North America and Europe are getting the bulk of the new money, as opposed to Asia, which has garnered a mere 3% during the quarter.

 The preference for infrastructure appears to stem in part from the $1.2 trillion package that Congress passed last year to upgrade the nation’s aging, crumbling physical plant—bridges, roads, ports, etc.

Right now, infrastructure commands more than 90% of all the new investments pouring into real assets. Wiek noted that rebuilding and constructing new roads and the like requires much more money than some other uses, such as oil and gas.

Oil and gas fundraising totaled less than 2% of real assets inflow in the first period of 2022. Energy producers, especially in the U.S., have said they don’t want to sink more money into drilling or equipment. PitchBook, though, believes that continued high oil and gas prices will eventually lead to more financial inflow to energy.

Funds targeting Europe and North America have led real assets fundraising in recent years at the expense of Asia. While Asia has represented 10% of overall fundraising since 2008, it accounted for just 3% of assets committed since the start of 2021.

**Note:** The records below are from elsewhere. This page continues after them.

DFT results

[PBE (216 sites) and PyCCE] NV⁻ in 3C-SiC with back Sn at (0, 0, +1)% strain, 0.8% ¹³C and 7% ²⁹Si: Fermi contact interaction for carbon-13 at C1 = 74.3 MHz, expected number of nuclear memories per defect = 0.787, Ramsey dephasing time = 0.454 µs, Hahn-echo T2 = 1.10 ms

DFT results

Calculations on the (100) facet of Pr$_{2}$Ta$_{2}$O$_{7}$Cl$_{2}$ (#12) (outermost layer Cl (out of OCl), subsurface Pr, O (out of OCl) and O) with r2SCAN yield a surface relaxation Δz of the outer Cl atoms (relative to the slab center, outward positive) of -0.14 Å. With r2SCAN, we obtain for the (101) facet of aragonite-type SrCO$_{3}$ (outermost layer 2 O, subsurface SrC) a surface relaxation Δz of the outer O atoms (relative to the slab center, outward positive) of -0.09 Å. With r²SCAN+rVV10, we obtain for the (110) surface of Sn3BiAs4 (Cmmm) (ending in half a plane of SnBi over 2 As) a surface relaxation Δz of the outer Bi atoms (relative to the slab center, outward positive) of -0.18 Å and a surface relaxation Δz of the outer Sn atoms (relative to the slab center, outward positive) of -0.23 Å. With r2SCAN, we obtain for the (001) facet of K$_{2}$NaTlO$_{3}$ (#14) (outermost layer 2 O, subsurface NaTl) a surface relaxation Δz of the outer O atoms (relative to the slab center, outward positive) of -0.94 Å. Calculations on the (110) facet of La$_{3}$CuN$_{3}$ (#123) (outermost layer La$_{3}$CuN$_{3}$, subsurface La$_{3}$CuN$_{3}$) with r2SCAN yield a surface relaxation Δz of the outer La atoms (relative to the slab center, outward positive) of -0.08 Å, a surface relaxation Δz of the outer N atoms (relative to the slab center, outward positive) of -0.18 Å and a surface relaxation Δz of the outer Cu atoms (relative to the slab center, outward positive) of -0.12 Å. With r2SCAN, we obtain for the (01-12) facet of Ba$_{3}$WO$_{6}$ (#148) (outermost layer Ba, subsurface BaO$_{2}$) a surface relaxation Δz of the outer Ba atoms (relative to the slab center, outward positive) of -0.56 Å. With r²SCAN+U, we obtain for the (001) facet of monazite CePO$_{4}$ (outermost layer O, subsurface 2 O) a surface relaxation Δz of the outer O atoms (relative to the slab center, outward positive) of -0.03 Å. Calculations on the (010) facet of thortveitite-type Sc$_{2}$Ge$_{2}$O$_{7}$ (outermost layer Sc, subsurface 2 O) with r2SCAN yield a surface relaxation Δz of the outer Sc atoms (relative to the slab center, outward positive) of -0.30 Å.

Formula & Symmetry & Theory & Volume [Å³/atom] \\
\hline
In3Al4As6Sb & Imm2 & HSE06 & 25.9 \\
crystal & symmetry & theory & Li-site Vzz [×10²¹ V/m²] & Li quadrupolar asymmetry parameter ηQ & size of the Li NMR quadrupolar coupling CQ [MHz] & highest NQR transition frequency for Li [MHz] & La-site Vzz [×10²¹ V/m²] & La quadrupolar asymmetry parameter ηQ \\
\hline
monoclinic LiLaO2 & P21/c, monoclinic & r2SCAN & -0.106 & 0.68 & 0.102 & 0.055 & 7.41 & 0.94 \\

Simulation summary

When ordered ZnS0.5Te0.5 (R3m, rhombohedral) (uniaxial strain ε = -0.5% along [0001]) is calculated with HSE06@PBE, the computed E_g (direct) is 1.133 eV.
When cubic SrF2 (Fm-3m) is calculated with PET-MAD-S 1.6 (machine-learned potential), the V/N is 16.2 Å^3/atom. Experimentally, SrF2 (Fm-3m) has a volume of 15.54 Å³/atom (diffraction).
We ran DFT (PBEsol) on SiC (P-6m2, hexagonal) and found that its conduction-band effective mass is 0.38 m0. Experiment gives SiC (phase not stated) an electron mass of 0.6 m_e (mean value).
We ran PBEsol on HSE06 bands + SOC on BeZnS2 (P-4m2, tetragonal) (remark: doubtful) and found that its mean mobility of electrons over crystal directions at 300 K is 150.9 cm2/V·s, its electron mobility perpendicular to the c axis at 300 K is 120.5 cm2/V·s, its electron mobility (∥ c, 300 K) is 211.8 cm2/V·s, its electron mobility along the stress direction at 300 K is 211.7 cm2/V·s, its average electron mobility perpendicular to the stress at 300 K is 120.5 cm2/V·s and its hole mobility μ_h at 300 K (averaged over directions) is 87.47 cm2/V·s.
When Hf3TiH8 (I4/mmm) is calculated with DFT (PBEsol), the calculated density is 10.07 g/cm³, the nearest-neighbor distance averaged over all atoms is 1.962 Å, the lattice parameter a is 4.795 Å, the cell length c is 8.484 Å, the avg. distance from Ti to its 8 NNs is 1.943 Å and the avg. distance from Hf to its 8 NNs is 2.019 Å.
When zinc-blende BeS (F-43m) is calculated with r2SCAN meta-GGA, the hole effective mass m_h* harmonically averaged over directions is 0.468 m0.
We ran r2SCAN meta-GGA on HfSiC2 (P3m1, trigonal) (uniaxially strained by -2.4% along [1-100], zero transverse strain) and found that its computed band-gap energy is 1.26 eV.
When γ-MoC (P-6m2) is calculated with r2SCAN meta-GGA, the bulk resistivity at room temperature is 8.5 uOhm cm. When MoC (fcc, Fm-3m) is measured, the resistivity is 49 μΩ cm.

{"compound": "V₃Te₂", "space_group": "I4/mmm", "method": "r²SCAN+rVV10", "average volume per atom [Å^3/atom]": 19.8}
{"compound": "Au₂CaKAs₂", "space_group": "P3̄m1", "method": "r²SCAN", "average volume per atom [Å^3/atom]": 25.1}
{"compound": "TcY₆CaSi₈O₂₈", "space_group": "P1", "method": "r²SCAN", "average volume per atom [Å^3/atom]": 12.6}
{"compound": "Sn₁₆In₁₆O₅₅Se", "space_group": "Cmm2", "method": "r²SCAN", "average volume per atom [Å^3/atom]": 12.4}
{"compound": "ZrMgF₆", "space_group": "Fm3̄m", "method": "r²SCAN", "average volume per atom [Å^3/atom]": 15.9}
{"compound": "Nd8PoO3(AsO4)7F", "space_group": "P1", "method": "r²SCAN", "average volume per atom [Å^3/atom]": 13.5}
{"compound": "Ti₃BeCs₂O₈", "space_group": "Pc", "method": "r²SCAN", "average volume per atom [Å^3/atom]": 18.2}
{"compound": "Al₄Ga₂Pd₄Rh", "space_group": "P3̄m1", "method": "r²SCAN", "average volume per atom [Å^3/atom]": 14.9}
{"compound": "BiRu₄Sc₃", "space_group": "Im3̄m", "method": "r²SCAN+rVV10", "average volume per atom [Å^3/atom]": 16.4}
{"compound": "Ni₃GeSi₅", "space_group": "P3m1", "method": "r²SCAN", "average volume per atom [Å^3/atom]": 13.4}
{"compound": "PbS", "space_group": "Cmcm", "method": "r²SCAN+rVV10", "average volume per atom [Å^3/atom]": 25.8, "expt.": "PbS (Fm-3m): volume = 25.91 Å³/atom (150 K, diffraction)"}
{"compound": "GaCo₃₅Y₁₁CeB₂₄", "space_group": "Amm2", "method": "r²SCAN", "average volume per atom [Å^3/atom]": 10.8}
{"compound": "NiSr₂O₄", "space_group": "I4/mmm", "method": "r²SCAN", "average volume per atom [Å^3/atom]": 12.7}
{"compound": "ZrHfZnN₃", "space_group": "Cm", "method": "r²SCAN", "average volume per atom [Å^3/atom]": 13.3}
{"compound": "PtLa₂C", "space_group": "Cmcm", "method": "r²SCAN", "average volume per atom [Å^3/atom]": 23.1}
{"compound": "SrVSi2O6", "space_group": "C2/c", "method": "r²SCAN", "average volume per atom [Å^3/atom]": 11.8}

Amid swelling inflation and rising interest rates, plus talk of a recession, some other asset classes have not been as successful as real assets in attracting fresh investment dollars.

Fundraising for private equity has dipped with the stock market’s plummet. Likely reason: the decreased chance of taking PE portfolio companies public. PE investor inflow shrank by 10% in the first quarter, compared with 2021’s last period, and by a third from last year’s initial quarter, Preqin data show.